The judge who is presiding over the sexual assault case against star rapper Nicki Minaj’s brother has ordered an inquiry into defense claims of juror misconduct following the Baldwin man’s conviction last year for raping his now-former stepdaughter.
A Nassau County jury in November found Jelani Maraj, 39, guilty of predatory sexual assault on a child and child endangerment and he’s facing up to life in prison.
State Supreme Court Justice Robert McDonald’s decision followed an effort by the defense to have the verdict set aside before Maraj’s sentencing.
McDonald didn’t vacate the verdict, but scheduled a Nov. 15 hearing for an inquiry of jurors and alternate jurors to address allegations one alternate juror made in a defense affidavit.
“There is a need for the Court to conduct a hearing to determine the nature of the material placed before the jury and whether that material created a substantial risk of prejudice to the defendant,” the judge wrote in his Oct. 18 ruling.
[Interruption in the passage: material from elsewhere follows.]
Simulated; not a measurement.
{"series": "Core levels after a step on β-Si₃N₄(0001) with 6.0 NH₂ and 6.0 NH per nm²: first HfCl₄ binds at N–H and loses Cl as HCl; then NH₃ replaces the grafted group's Cl with NH₂, releasing HCl (three times); and in this step AlL₃ binds at the grafted group's N–H and loses L as HL", "what_changes": "the ligand L", "about": "These values are gathered from the members' own records, and the series may have further members that aren't given here. A pair of members is compared in the methods that have both. The methods disagree on it if two put it in opposite orders, each by more than any stated margin, and it's otherwise too close to tell if one is within that margin. Signs are counted likewise. A percentage is null where the mean size is within the margin. Agreement between methods doesn't show that they're right.", "quantities": [{"quantity": "Hf 4f7/2 binding energy from the clean face's vacuum level, in eV", "methods_and_checks": ["Plane-wave PAW DFT in VASP 6.6.1, as the difference of total energies with and without a core hole, corrected on a surface for the hole's periodic images. Each functional takes the same structure, which r²SCAN+rVV10 in our DFT code relaxed, mostly from a learned potential's proposal. Each element's binding energies are tied to one measured line, so the functionals' agreement on their size shows little, and it's their changes between members that test them. A member with unlike atoms of an element gives the sort that its note names. Outside metals each face has its own zero, its vacuum level, so a change of binding energy between faces includes that of their potentials, and spectra wouldn't show it as it stands. Members can differ in their site and coverage, and their own records have the known errors."], "members": [{"member": "Cl (monomer)", "note": "4f7/2 of Hf in AlCl2H5HfN3, bonded to 3 N, and to 4 N of the surface; its sort is unchecked against measurements", "r²SCAN": 19.36, "HSE06": 19.29, "PBEsol": 19.01}, {"member": "Me (monomer)", "note": "4f7/2 of Hf in C2H11AlHfN3, bonded to 3 N, and to 4 N of the surface; its sort is unchecked against measurements", "r²SCAN": 19.12, "HSE06": 19.05, "PBEsol": 18.78}], "agreement": {"margin": 0.1, "all methods": {"on_each_member's_sign": {"agree": 2, "disagree": 0}, "on_each_pair's_order": {"agree": 1, "disagree": 0}}, "HSE06 against r²SCAN": {"on_each_member's_sign": {"agree": 2, "disagree": 0}, "on_each_pair's_order": {"agree": 1, "disagree": 0}, "mean_difference": -0.07, "mean_absolute_difference_as_percent_of_the_mean_size": 0.4, "mean_absolute_difference_in_changes_between_members_as_percent_of_their_mean_size": 0.0}, "PBEsol against r²SCAN": {"on_each_member's_sign": {"agree": 2, "disagree": 0}, "on_each_pair's_order": {"agree": 1, "disagree": 0}, "mean_difference": -0.345, "mean_absolute_difference_as_percent_of_the_mean_size": 1.8, "mean_absolute_difference_in_changes_between_members_as_percent_of_their_mean_size": 4.2}}}, {"quantity": "Al 2p3/2 binding energy from the clean face's vacuum level, in eV", "methods_and_checks": ["Plane-wave PAW DFT in VASP 6.6.1, as the difference of total energies with and without a core hole, corrected on a surface for the hole's periodic images. Each functional takes the same structure, which r²SCAN+rVV10 in our DFT code relaxed, mostly from a learned potential's proposal. Each element's binding energies are tied to one measured line, so the functionals' agreement on their size shows little, and it's their changes between members that test them. A member with unlike atoms of an element gives the sort that its note names. Outside metals each face has its own zero, its vacuum level, so a change of binding energy between faces includes that of their potentials, and spectra wouldn't show it as it stands. Members can differ in their site and coverage, and their own records have the known errors."], "members": [{"member": "Cl (monomer)", "note": "2p3/2 of Al in AlCl2H5HfN3, bonded to 2 N and 2 Cl; its sort is unchecked against measurements", "r²SCAN": 77.47, "HSE06": 77.39, "PBEsol": 77.29}, {"member": "Me (monomer)", "note": "2p3/2 of Al in C2H11AlHfN3, bonded to 2 N and 2 C; its sort is unchecked against measurements", "r²SCAN": 75.84, "HSE06": 75.75, "PBEsol": 75.79}], "agreement": {"margin": 0.1, "all methods": {"on_each_member's_sign": {"agree": 2, "disagree": 0}, "on_each_pair's_order": {"agree": 1, "disagree": 0}}, "HSE06 against r²SCAN": {"on_each_member's_sign": {"agree": 2, "disagree": 0}, "on_each_pair's_order": {"agree": 1, "disagree": 0}, "mean_difference": -0.085, "mean_absolute_difference_as_percent_of_the_mean_size": 0.1, "mean_absolute_difference_in_changes_between_members_as_percent_of_their_mean_size": 0.6}, "PBEsol against r²SCAN": {"on_each_member's_sign": {"agree": 2, "disagree": 0}, "on_each_pair's_order": {"agree": 1, "disagree": 0}, "mean_difference": -0.115, "mean_absolute_difference_as_percent_of_the_mean_size": 0.2, "mean_absolute_difference_in_changes_between_members_as_percent_of_their_mean_size": 8.0}}}, {"quantity": "N 1s binding energy from the clean face's vacuum level, in eV", "methods_and_checks": ["Plane-wave PAW DFT in VASP 6.6.1, as the difference of total energies with and without a core hole, corrected on a surface for the hole's periodic images. Each functional takes the same structure, which r²SCAN+rVV10 in our DFT code relaxed, mostly from a learned potential's proposal. Each element's binding energies are tied to one measured line, so the functionals' agreement on their size shows little, and it's their changes between members that test them. A member with unlike atoms of an element gives the sort that its note names. Outside metals each face has its own zero, its vacuum level, so a change of binding energy between faces includes that of their potentials, and spectra wouldn't show it as it stands. Members can differ in their site and coverage, and their own records have the known errors."], "members": [{"member": "Cl (monomer)", "note": "1s of N in AlCl2H5HfN3, bonded to H, Al and Hf; its sort is unchecked against measurements", "r²SCAN": 399.65, "HSE06": 399.65, "PBEsol": 399.81}, {"member": "Me (monomer)", "note": "1s of N in C2H11AlHfN3, bonded to H, Al and Hf; its sort is unchecked against measurements", "r²SCAN": 399.36, "HSE06": 399.36, "PBEsol": 399.53}], "agreement": {"margin": 0.1, "all methods": {"on_each_member's_sign": {"agree": 2, "disagree": 0}, "on_each_pair's_order": {"agree": 1, "disagree": 0}}, "HSE06 against r²SCAN": {"on_each_member's_sign": {"agree": 2, "disagree": 0}, "on_each_pair's_order": {"agree": 1, "disagree": 0}, "mean_difference": 0.0, "mean_absolute_difference_as_percent_of_the_mean_size": 0.0, "mean_absolute_difference_in_changes_between_members_as_percent_of_their_mean_size": 0.0}, "PBEsol against r²SCAN": {"on_each_member's_sign": {"agree": 2, "disagree": 0}, "on_each_pair's_order": {"agree": 1, "disagree": 0}, "mean_difference": 0.165, "mean_absolute_difference_as_percent_of_the_mean_size": 0.0, "mean_absolute_difference_in_changes_between_members_as_percent_of_their_mean_size": 3.4}}}, {"quantity": "shift from the substrate's own line, of a surface atom that the species has changed, in eV", "methods_and_checks": ["Plane-wave PAW DFT in VASP 6.6.1, as the difference of total energies with and without a core hole, corrected on a surface for the hole's periodic images. Each functional takes the same structure, which r²SCAN+rVV10 in our DFT code relaxed, mostly from a learned potential's proposal. Each element's binding energies are tied to one measured line, so the functionals' agreement on their size shows little, and it's their changes between members that test them. A member with unlike atoms of an element gives the sort that its note names. Outside metals each face has its own zero, its vacuum level, so a change of binding energy between faces includes that of their potentials, and spectra wouldn't show it as it stands. Members can differ in their site and coverage, and their own records have the known errors."], "members": [{"member": "Cl (monomer)", "note": "1s of surface N bonded to 2 Si, and to Hf of the species; its sort is unchecked against measurements", "r²SCAN": -0.94, "HSE06": -0.91, "PBEsol": -0.88}, {"member": "Me (monomer)", "note": "1s of surface N bonded to 2 Si, and to Hf of the species; its sort is unchecked against measurements", "r²SCAN": -1.01, "HSE06": -0.99, "PBEsol": -0.95}], "agreement": {"margin": 0.1, "all methods": {"on_each_member's_sign": {"agree": 2, "disagree": 0}, "on_each_pair's_order": {"agree": 0, "disagree": 0, "too_close_to_tell": 1}}, "HSE06 against r²SCAN": {"on_each_member's_sign": {"agree": 2, "disagree": 0}, "on_each_pair's_order": {"agree": 0, "disagree": 0, "too_close_to_tell": 1}, "mean_difference": 0.025, "mean_absolute_difference_as_percent_of_the_mean_size": 2.6, "mean_absolute_difference_in_changes_between_members_as_percent_of_their_mean_size": null}, "PBEsol against r²SCAN": {"on_each_member's_sign": {"agree": 2, "disagree": 0}, "on_each_pair's_order": {"agree": 0, "disagree": 0, "too_close_to_tell": 1}, "mean_difference": 0.06, "mean_absolute_difference_as_percent_of_the_mean_size": 6.2, "mean_absolute_difference_in_changes_between_members_as_percent_of_their_mean_size": null}}}]}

Among the allegations is that the alternate juror said one juror claimed that if Nicki Minaj didn’t show up to testify, then Maraj was guilty.
The award-winning musician stayed away from the trial, but visited her brother in jail on the day after the verdict.
Maraj’s conviction followed a trial in which the defense claimed the allegations were invented to try to extort $25 million from the man’s famous sister. The victim testified Maraj raped her repeatedly starting when she was 11, calling her “his puppet” and telling her she had “no say” in what he did to her.
“We stand by the conviction,” Nassau district attorney’s office spokesman Brendan Brosh said Wednesday in reaction to McDonald’s decision.
Garden City attorney David Schwartz, one of Maraj’s lawyers, said he believed the ruling “speaks for itself.”
The alternate juror’s affidavit said jurors talked about the case against the judge’s instructions, speculating about Maraj’s guilt during the trial and before deliberations started, records show.
That affidavit also said that early in the trial, a number of jurors said they believed Maraj was guilty, and that during those discussions one juror stated: “I can’t wait for him to be found guilty.”
Schwartz also submitted an affidavit that says a courtroom observer told him that he spoke to several jurors after the verdict and they spoke of misconduct by the panel.
That affidavit, which the judge said contained “hearsay allegations,” says among its claims that several jurors read blogs about the case during the trial, and one watched an episode of "The Wendy Williams Show" during the trial in which the talk show’s host berated Maraj and said he was guilty.
McDonald turned down the defense’s motion to have the verdict tossed on other grounds, including a claim that alleged he abused his discretion by letting the victim’s then-10-year-old brother testify.
The defense also alleged prosecutorial misconduct. But McDonald found that “notwithstanding some possible improprieties on the part of the prosecutor,” evidence was “more than legally sufficient” to establish Maraj’s guilt.
The prosecution opposed tossing the verdict and provided affidavits from seven of the 12 jurors who deliberated.
Records show the seven swore they didn’t hear any other juror say he or she couldn’t wait for Maraj to be found guilty, and denied exposure to blogs, newspaper articles, TV shows or social media postings on the case during the trial.
Those jurors also said they didn’t talk about the case before deliberations, and didn’t talk about the case with the alternate juror who provided the defense affidavit, the decision says.
But McDonald noted that the affidavit of one of those seven jurors was significant for what it didn’t say. That panelist didn’t deny hearing any other jurors say that if Minaj didn’t testify, Maraj must be guilty, and didn’t deny that other jurors talked about the case before deliberations.
That juror wrote that if at any time “someone began to discuss what just transpired in the courtroom, I or another juror would remind them that we are not supposed to talk about that and the conversation would cease.”